He said he planned to keep "working like hell, both as a sitting president getting legislation passed, as well as in campaigning".
Ms Harris's potential serious challengers have all now endorsed her, easing fears of a messy fight for the top of the ticket less than four months from the November 5 election.
Among her latest big-name backers is Nancy Pelosi, the influential former House speaker whose initial silence on Mr Biden's successor raised eyebrows in Washington.
A day after the president's announcement, Ms Pelosi tweeted her endorsement of Ms Harris with "immense pride and limitless optimism".
Three state governors — Gretchen Whitmer (Michigan), JB Pritzker (Illinois) and Andy Beshear (Kentucky) — quietened speculation about their own possible challenges for the candidacy by issuing endorsements for Ms Harris within minutes of each other.
Mr Pritzker and Mr Beshear are now seen as potential running mates. But Ms Whitmer told a Michigan TV station she was "not going anywhere" when asked if she might join the ticket.
Also in the wide field of Ms Harris's possible vice-presidential nominees are astronaut-turned-senator Mark Kelly, and Mr Biden's transportation secretary Pete Buttigieg, who built a strong supporter base when he sought the party's presidential nomination in 2020.
A clearer path for Harris, but holdouts remain
While Ms Harris looks to have cleared the field of challengers to her placement at the top of the party's ticket, several key Democrats are yet to formally back her.
Hakeem Jeffries and Chuck Schumer, who lead the Democrats in the lower and upper houses of Congress respectively, are expected to meet with Ms Harris soon.
Neither has endorsed her, but Mr Jeffries said: "Vice-President Kamala Harris has excited the community, she has excited the House Democratic Caucus, she is exciting the country.
"And so I am looking forward to sitting down with her in person, in short order, with leader Schumer and we will have more to say about the path forward as soon as that meeting concludes."
Former president Barack Obama is also still withholding his endorsement after saying he had "confidence that the leaders of our party will be able to create a process from which an outstanding nominee emerges".

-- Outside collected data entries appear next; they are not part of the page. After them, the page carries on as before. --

Calculated properties

r2SCAN meta-GGA predicts that the NiAg8 (110) surface (I4/mmm, tetragonal) (12.0 Å thick) has a surface energy γ of 1.0 J/m2.
MACE-MPA-0 (machine-learned potential) gives the Y3Co (001) surface (Pnma, orthorhombic) (9.3 Å thick) a surface energy γ of 0.9 J/m2.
## solid solution of chlorine in nickel at a temperature of 400 K
r²SCAN results
free energy of segregation to grain boundaries: -1.27 eV
segregation energy at the deepest site: -1.48 eV
volume added per dissolved atom: 6.05 Å³

## GaP(001)–Lu interface
r²SCAN with HSE06 band edges results
remark: this method failed a lab check: a barrier's change between two contacts on one III–V crystal; this method failed a lab check: a barrier's change between two nitrides or other such compounds on Si or Ge
electron barrier: 0.783 eV
hole barrier: 1.45 eV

Computed values

DFT-r2SCAN predicts that SnGe2SiSe8 (space group P-4) has a formation energy per atom of -0.38 eV per atom. PET-OMat-S (machine-learned potential) predicts that Pt5Sn (space group P-62m) has a formation energy per atom of -0.19 eV per atom. DFT-HSE06 predicts that Ti3Zn2Ga (space group P4/mmm) (remark: doubtful: it includes the strain energy of another functional's geometry) has a formation energy per atom of -0.28 eV per atom. PET-MAD-S 1.6 (machine-learned potential) predicts that Sc3Ru2Cu (space group P4/mmm) has a formation energy per atom of -0.56 eV per atom. DFT-r2SCAN gives Lu8Si5C (space group I-4) a formation energy per atom of -0.67 eV per atom. DFT-PBEsol predicts that Rb3As (space group Fm-3m) has a formation energy per atom of -0.23 eV per atom. DFT-PBEsol predicts that TiPtGa (space group P63/mmc) has a formation energy per atom of -0.86 eV per atom. PBEsol+D3 predicts that RbMgN3O6 (space group R3) has a formation energy per atom of -1.19 eV per atom. rev-vdW-DF2 gives Mg2Cd4S3Se3 (space group Cm) (remark: doubtful: it includes the strain energy of another functional's geometry) a formation energy per atom of -0.83 eV per atom. mBEEF gives TaAl2 (space group P4/nmm) a formation energy per atom of 0.31 eV per atom. DFT-HSE06 predicts that ordered Mg0.6Zn0.4O (space group C2/m) has a formation energy per atom of -2.25 eV per atom. r2SCAN+D3(BJ) predicts that AsSeF (space group P21/m) has a formation energy per atom of -1.01 eV per atom. DFT-HSE06 predicts that cubic antiperovskite Ca3SnO (remark: doubtful: it includes the strain energy of another functional's geometry) has a formation energy per atom of -1.68 eV per atom. DFT-HSE06 gives TiWGe4 (space group F222) a formation energy per atom of -0.14 eV per atom. DFT-HSE06 predicts that Sn3GeSi10 (space group R3m) (remark: doubtful: it includes the strain energy of another functional's geometry) has a formation energy per atom of 0.12 eV per atom. vdW-DF-cx gives ordered LiMg0.5Zn0.5 (space group Fm-3m) a formation energy per atom of -0.08 eV per atom. DFT-HSE06 predicts that SrCaSc2P2O2 (space group Pm) has a formation energy per atom of -2.24 eV per atom. r2SCAN+rVV10 predicts that Mg3RuNi2In3 (space group P-62m) has a formation energy per atom of -0.03 eV per atom. DFT-PBEsol predicts that LiGaSiSe4 (space group I-4) has a formation energy per atom of -0.69 eV per atom. MACE-MPA-0 (machine-learned potential) predicts that NiAl2 (space group P-62m) has a formation energy per atom of -0.46 eV per atom. r2SCAN+SOC gives VNbP2 (space group Pmc21) a formation energy per atom of -0.89 eV per atom. optPBE-vdW predicts that La2YF3Br6 (space group C2/m) has a formation energy per atom of -2.95 eV per atom. DFT-PBEsol gives rocksalt CaO a formation energy per atom of -3.07 eV per atom. Measurements on CaO (Fm-3m) find a formation enthalpy of -635.09 kJ/mol. DFT (LDA) gives Sr2ZnSe2F2 (space group P-4m2) a formation energy per atom of -2.74 eV per atom.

## Al5CoTi2 (space group #12)
HISS results
density of states within about 0.2 eV of the Fermi level: 0.307 states/eV per atom
shear modulus (Hill average): 79.70 GPa
Young's modulus (Hill average): 196.3 GPa
Poisson's ratio (Hill average): 0.232
longitudinal speed of sound in a polycrystal: 7.506 km/s
transverse speed of sound in a polycrystal: 4.436 km/s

crystal	symmetry	system	method	remark	highest Γ-point phonon frequency [cm-1]	experiment
η-AuSn$_{4}$	No. 68	+1.6% [100] uniaxial strain, lateral dimensions fixed	r²SCAN	without LO-TO splitting	130	-
InGa$_{3}$P$_{3}$As	No. 160	-0.5% equibiaxial strain in (0001)	GFN1-xTB (tight binding)	without LO-TO splitting	346	-
BeZn$_{3}$Te$_{4}$	No. 121	-	r²SCAN	without LO-TO splitting	428	-
AgLi$_{2}$PS$_{4}$	No. 121	-	r²SCAN	without LO-TO splitting	526	-
Hg$_{2}$SnGeAs$_{4}$	No. 82	-	SevenNet-0 (machine-learned potential)	without LO-TO splitting	205	-
CdZnIn4O8	R3m	-0.8% biaxial strain in the (0001) plane	MACE-MPA-0 (machine-learned potential)	without LO-TO splitting	598	-
MoPAs	No. 36	-0.75% equibiaxial strain in (001)	MACE-MPA-0 (machine-learned potential)	without LO-TO splitting	377	-
Hf4AlC2Se	P-6m2	-	PBEsol	without LO-TO splitting	603	-
monoclinic As$_{2}$Se$_{3}$	No. 14	+1.5% equibiaxial strain in (010)	r2SCAN+D3(BJ)	without LO-TO splitting	283	-
HfTiN$_{2}$O	No. 107	+1.6% equibiaxial strain in (110)	PBEsol	without LO-TO splitting	767	-
InGa$_{3}$N$_{2}$As$_{2}$	No. 156	-	r²SCAN	without LO-TO splitting	614	-
Cr$_{2}$MoVN$_{4}$	No. 156	+2.4% equibiaxial strain in (0001), other strain components zero	PBEsol	without LO-TO splitting	602	-
Sc$_{2}$SiGeO$_{7}$	No. 8	-0.75% equibiaxial strain in (001)	PBEsol	without LO-TO splitting	1071	-
Ti4MoWAl6	C2/m	-	PBEsol	without LO-TO splitting	365	-
CuCdGaS$_{3}$	No. 8	-1.5% equibiaxial strain in (001)	r²SCAN	without LO-TO splitting	374	-
AuCd2InS4	I-42m	-	SevenNet-0 (machine-learned potential)	without LO-TO splitting	267	-
CaPb$_{2}$SnTe$_{4}$	No. 123	-	r²SCAN	without LO-TO splitting	147	-
TiTaWPt	F-43m	-	PET-MAD-S 1.6 (machine-learned potential)	without LO-TO splitting	240	-
NiNb$_{2}$O$_{6}$	No. 12	-	CHGNet 0.3.0 (machine-learned potential)	without LO-TO splitting	802	NiNb2O6 (columbite, orthorhombic, Pbcn): highest zone-centre phonon = 882 cm⁻¹ (powder, 300 K, micro-Raman)
Sc$_{2}$Se$_{3}$	No. 71	+1% [010] uniaxial strain, lateral dimensions fixed	r²SCAN	without LO-TO splitting	281	-
LiRh2Al	Fm-3m	on the lattice of MnRh2Al	PET-OMat-S (machine-learned potential)	without LO-TO splitting	411	-
TiSn$_{2}$Se$_{6}$	No. 12	under uniaxial strain of -1.2% in the [010] direction	rVV10	without LO-TO splitting	243	-
Ca$_{2}$LaTaO$_{6}$	No. 148	keeping the Sr$_{2}$LaTaO$_{6}$ lattice	r²SCAN	without LO-TO splitting	723	-
AgCu8	I4/mmm	-	PBEsol	without LO-TO splitting	235	-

{"compound": "the gas-phase dissociation InH2(OSiMe3)⁻ → InH(OSiMe3)⁻ + H", "method": "ωB97M-V//ωB97X-D3(BJ)", "remark": "not checked against measurements", "dissociation energy (T = 0 K) [eV]": 1.79}
{"compound": "gas-phase dissociation MoCl4(NEt2)⁺ → MoCl4⁺ + NEt2", "method": "ωB97M-V//ωB97X-D3(BJ)", "remark": "not checked against measurements; far from the other functionals; the ion is at best metastable", "dissociation energy (T = 0 K) [eV]": 2.29}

First-principles data

Formula & Symmetry & Method & net magnetization [μB per atom] \\
\hline
MnTe₂ & P3̄m1 & HSE06 & 1.0 \\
Task: estimate the DFT (r2SCAN) result for tetragonal Na3CaZnFe3O8 [P-4].
Answer: energy of formation -1.90 eV/atom

Q: What does DFT (PBE) give for tetragonal Sc4NiAs [I422]?
A: The energy of formation is -0.59 eV/atom.

Q: What does DFT (r2SCAN) give for monoclinic Fe5Co7Si8 [P2/m]?
A: The energy of formation is -0.36 eV/atom.

Q: What does r2SCAN+rVV10 give for tetragonal Rb2MgHfS4 [I-42m]?
A: The energy of formation is -1.63 eV/atom.

Task: estimate the r2SCAN+U result for LiNi2O4 [Imma].
Answer: energy of formation -1.11 eV/atom

Q: What does DFT (r2SCAN) give for monoclinic Ba2Zr3O8 [C2/m]?
A: The energy of formation is -3.54 eV/atom.

Task: estimate the DFT (r2SCAN) result for cubic WB [Fm-3m].
Answer: energy of formation -0.13 eV/atom
When WB (α, tetragonal Bg α-MoB-type, I41/amd) is measured, the formation enthalpy is -0.326 eV/atom (298 K).

Task: estimate the DFT (r2SCAN) result for orthorhombic FeVO4 [Pnc2].
Answer: energy of formation -2.13 eV/atom
In the lab, FeVO4 (P-1) shows a formation enthalpy of -277.72 kcal/mol (298 K).

Q: What does r2SCAN+rVV10 give for monoclinic PdNb2S5 [C2/m]?
A: The energy of formation is -1.05 eV/atom.

Task: estimate the DFT (r2SCAN) result for monoclinic ThBC [C2/m].
Answer: energy of formation -0.57 eV/atom

Task: estimate the DFT (PBE) result for tetragonal LaNiSiH [I4_1md].
Answer: energy of formation -0.59 eV/atom

Q: What does DFT (r2SCAN) give for VFeB3 [Cmcm]?
A: The energy of formation is -0.57 eV/atom.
{"compound": "Si0.5Ge0.5(100), with OH on each dimer's Si and H on its Ge, on alternate sides of the row", "system": "etch step (*Ge)(*GeH)(*Si)Si(OH) + HF(g) + HF(g) → (*GeH)(*Si)SiF(OH) + *GeH + HF(g) (HF breaking the Si-Ge back bond, with a second HF as the proton's relay), at the Si that starts bonded to O at 1.66, Si at 2.36, Ge at 2.39 and Ge at 2.47 Å, whose 2.39 Å bond breaks, 1.22 nm² cell", "method": "transition-state theory on RPBE//r²SCAN+rVV10", "remark": "r2SCAN+rVV10 missed its lab check on barriers; one random arrangement of the alloy", "log₁₀ of the surface reaction rate constant k (s⁻¹) from the adsorbed state at 25 °C": -11.2, "log₁₀ of the surface reaction rate constant k (s⁻¹) from the adsorbed state at 250 °C": -0.9, "log₁₀ of the surface reaction rate constant k (s⁻¹) from the adsorbed state at 600 °C": 4.6}
{"compound": "hydroxylated α-cristobalite SiO2(101) with 4.9 single silanols per nm²", "system": "reaction O-H* + AlMe2(OiPr) → O-AlMe(OiPr)* + CH4 (first ligand exchange), A = 1.63 nm² per surface cell", "method": "transition-state theory on HSE06-D3(BJ)//r²SCAN+rVV10", "remark": "r2SCAN+rVV10 missed its lab check on barriers", "log10 k (s⁻¹) for barrier crossing from the adsorbed state, 100 °C": 6.9, "log10 k (s⁻¹) for barrier crossing from the adsorbed state, 200 °C": 8.3, "log10 k (s⁻¹) for barrier crossing from the adsorbed state, 300 °C": 9.2, "log10 k (s⁻¹) for barrier crossing from the adsorbed state, 400 °C": 9.9}
{"compound": "H-terminated Si(100)-(2×1) with one H per dimer atom", "system": "reaction Si-H* + AlMe3 → Si-AlMe2* + CH4 (ligand exchange on a hydrogen-ended surface), A = 1.18 nm² per surface cell", "method": "transition-state theory on r²SCAN+rVV10", "remark": "not checked against measurements", "log10 k (s⁻¹) for barrier crossing from the adsorbed state, 300 °C": 4.4, "log10 k (s⁻¹) for barrier crossing from the adsorbed state, 400 °C": 5.6}
{"compound": "Cl/Ge(001)-(2×1)", "system": "reaction C (second layer) + Ge (top layer) → C (top layer) + Ge (second layer) (direct exchange between the top two layers; the two bonded atoms swap places directly, with no adatom or vacancy to help), A = 2.56 nm² per surface cell", "method": "transition-state theory on HSE06-D3(BJ)//r²SCAN+rVV10", "remark": "not checked against measurements", "log k (base 10, s⁻¹), 300 °C": -10.2, "log k (base 10, s⁻¹), 400 °C": -6.7, "log k (base 10, s⁻¹), 500 °C": -4.1}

Big donors have continued to back the vice-president with big money. One pro-Democrats political fundraising committee, the Future Forward group, received $US150 million ($226 million) in new commitments, an aide told Politico.
That revelation followed what one party strategist said "might be the greatest fundraising moment in Democratic Party history", when donations massively spiked in the hours after Mr Biden's announcement.
The Harris campaign later announced it had raised $US81 million in 24 hours, almost doubling a war chest that had reached $US96 million at the end of June.
Earlier on Monday, at an event at the White House, Ms Harris gave her first public remarks since Mr Biden's announcement, praising his legacy as "unmatched in modern history".
"In one term, he has already surpassed the legacy of most presidents who have served two terms in office," she said. She did not specifically mention her own campaign for the presidency.
The Trump campaign and its supporter groups have meanwhile begun painting Ms Harris as a more left-wing choice than Biden.
Campaign ads and emails attack her as complicit in a cover-up of Mr Biden's decline, a failure as his "border tsar" tasked with securing the US-Mexico border, and a "weak-on-crime prosecutor" when she was San Francisco's district attorney between 2004-2010.